Charles Malherbe, archivist at the Paris Opéra, discovered the original orchestral score of the opera at a secondhand book seller's shop, resulting in its being acquired by the Paris Conservatoire.
It was first performed by the Paris Opéra at the Salle Le Peletier on 3 August 1829, but within three performances cuts were being made and after a year only three acts were performed. The opera's length, roughly four hours of music, and casting requirements, such as the high range required for the tenor part, have contributed to the difficulty of producing the work. When performed, the opera is often cut. Performances have been given in both French and Italian. Political concerns have also contributed to the varying fortunes of the work.
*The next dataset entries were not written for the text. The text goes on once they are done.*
Simulation summary

Formula, Symmetry, Case, Theory, Remark, Result
one Mo atom on free-standing graphene with a divacancy whose 4 rim atoms each carry one H, -, -, r²SCAN+rVV10, this method missed its lab check; a lower state that displaces an atom of the sheet isn't counted, "binding energy at the global-minimum site with respect to the free atom, positive if bound 1.69 eV; energy change on moving one Mo atom from the bulk to its most stable site 4.30 eV; energy of the lowest-energy site referenced to the adatom on the pristine sheet -1.39 eV"
Mo(CO)₄(a) → Mo(CO)₃(a) + CO(a) on the molybdenum (111) surface, -, -, optB88-vdW//rev-vdW-DF2, the same calculation in rev-vdW-DF2 missed its lab check, "forward barrier Ea,fwd, referenced to the adsorbed reactant 0.05 eV"
underdense amorphous InGaZnO₄ of density 5.24 g/cm³, -, "O atom (bonded to 1 In, 2 Ga and 1 Zn at 1.87 to 2.42 Å), quenched structure 2, no defects", HSE06 on r²SCAN geometries, such values missed their lab check; a learned potential made the glass, ¹⁷O C_Q 3.20 MHz
HCHO adsorbed on the clean W(110) surface, -, "molecular adsorbate, areal density 0.88 nm⁻²", RPBE, the same calculation in r2SCAN+rVV10 missed its lab check, "adsorption energy, negative when adsorption is favourable -1.71 eV"
gaseous SbO, -, name: antimony monoxide, binary-encounter-Bethe (BEB) theory on Hartree-Fock orbitals with an ωB97M-V threshold, not checked against measurements, Maxwellian EII rate coefficient at kT_e = 2 eV 4.2e-16 m³/s; Maxwellian EII rate coefficient at kT_e = 3 eV 2.5e-15 m³/s; Maxwellian EII rate coefficient at kT_e = 5 eV 1.2e-14 m³/s; Maxwellian EII rate coefficient at kT_e = 10 eV 4.9e-14 m³/s
"MoO₃(010) (α phase, bare surface)", -, "ligand transfer O* + PCl3 → O-PCl2* + Cl*, which hands Cl to a top Mo atom (originally bonded to 6 O), 1.29 nm² surface cell", rev-vdW-DF2//r²SCAN+rVV10, not checked against measurements; an electron probably moves on adsorption; its electronic state is in doubt; the adsorbed molecule has all but reacted; the slab may be too thin; the surface has already gained unpaired spins, energy of adsorption before the reaction step (negative if bound) -1.03 eV
(0001)-oriented α-quartz (SiO₂) with 9.7 × 10¹⁴ geminal surface hydroxyls per cm², -, "etch step (*O)2Si(OH)2 + H2O(g) → (*O)Si(OH)3 + *OH (H2O breaking the Si-O back bond, with a neighbouring group of the surface as the proton's relay), 1.44 nm² surface cell", r²SCAN+rVV10, -, zero-point contribution to the activation barrier measured from the adsorbed reactant -0.09 eV; ZPE correction to the transition-state energy relative to the separated reactants 0.00 eV; zero-point contribution to the adsorption energy of the reactant 0.09 eV; ΔZPE_rxn (separated reactants → product) 0.07 eV
diamond cubic Si, "Fd3̄m, No. 227", "Crᵢ–Al_Si pair, charge 0, spin 5/2, about C3v symmetry, nucleus: Cr with 9 Si at 2.50 to 2.77 Å and 1 Al at 2.51 Å, part of the defect and with the most spin", DFT-HSE06, not checked against measurements, chromium-53 nuclear quadrupole coupling constant (NQCC) 1.80 MHz; quadrupolar asymmetry parameter ηQ 0.00
Zn₂Ca, "Imma, No. 74", r2SCAN-optimized geometry with lattice parameters a < b < c, DFT-r2SCAN, -, "product of bulk resistivity and electron mean free path for current along a, with constant mean free path 14.0 ×10⁻¹⁶ Ω m²; ρ₀λ product along b (constant mean free path approximation) 16.9 ×10⁻¹⁶ Ω m²; ρλ along the c axis at constant λ 14.8 ×10⁻¹⁶ Ω m²; constant-mean-free-path ρλ (harmonic mean over the three principal axes) 15.1 ×10⁻¹⁶ Ω m²"
amorphous In-Ga oxide (In:Ga = 3:1), -, "Ga atom (bonded to 5 O at 1.92 to 2.04 Å), defect-free, quenched sample 1", LAK on r²SCAN geometries, such values missed their lab check; a learned potential made the glass, ⁷¹Ga quadrupolar coupling constant C_Q 16.0 MHz
two-atom system of uncharged Li and Sb in free space, -, in the lowest electronic state located, scalar-relativistic r²SCAN, -, energy of the second-lowest electron configuration found relative to the lowest at r = 2.2 Å 0.42 eV
NiAs-type SnIr, "P6₃/mmc, No. 194", r2SCAN-relaxed structure, DFT-r2SCAN, -, average Fermi velocity 9.47 ×10⁵ m/s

In Italy, because the work glorified a revolutionary figure against authority, the opera encountered difficulties with the Italian censors, and the number of productions in Italy was limited. The Teatro San Carlo produced the opera in 1833, but then did not give another production for around 50 years. The first Venice production, at the Teatro La Fenice, was not until 1856. By contrast, in Vienna, in spite of censorship problems there, the Vienna Court Opera gave 422 performances over the years 1830–1907. As Hofer, or the Tell of the Tyrol, the opera was first given in at Drury Lane in London on 1 May 1830 (in English), with a production in Italian following in 1839 at Her Majesty's, and in French at Covent Garden in 1845. In New York, William Tell was first presented on 19 September 1831. It was revived at the Metropolitan Opera in 1923 with Ponselle and Martinelli, and there were revivals during the 1930s in Milan, Rome, Paris, Berlin and Florence. When the opera was performed at Gran Teatre del Liceu (Barcelona) in 1893, an anarchist threw two Orsini bombs in the theatre.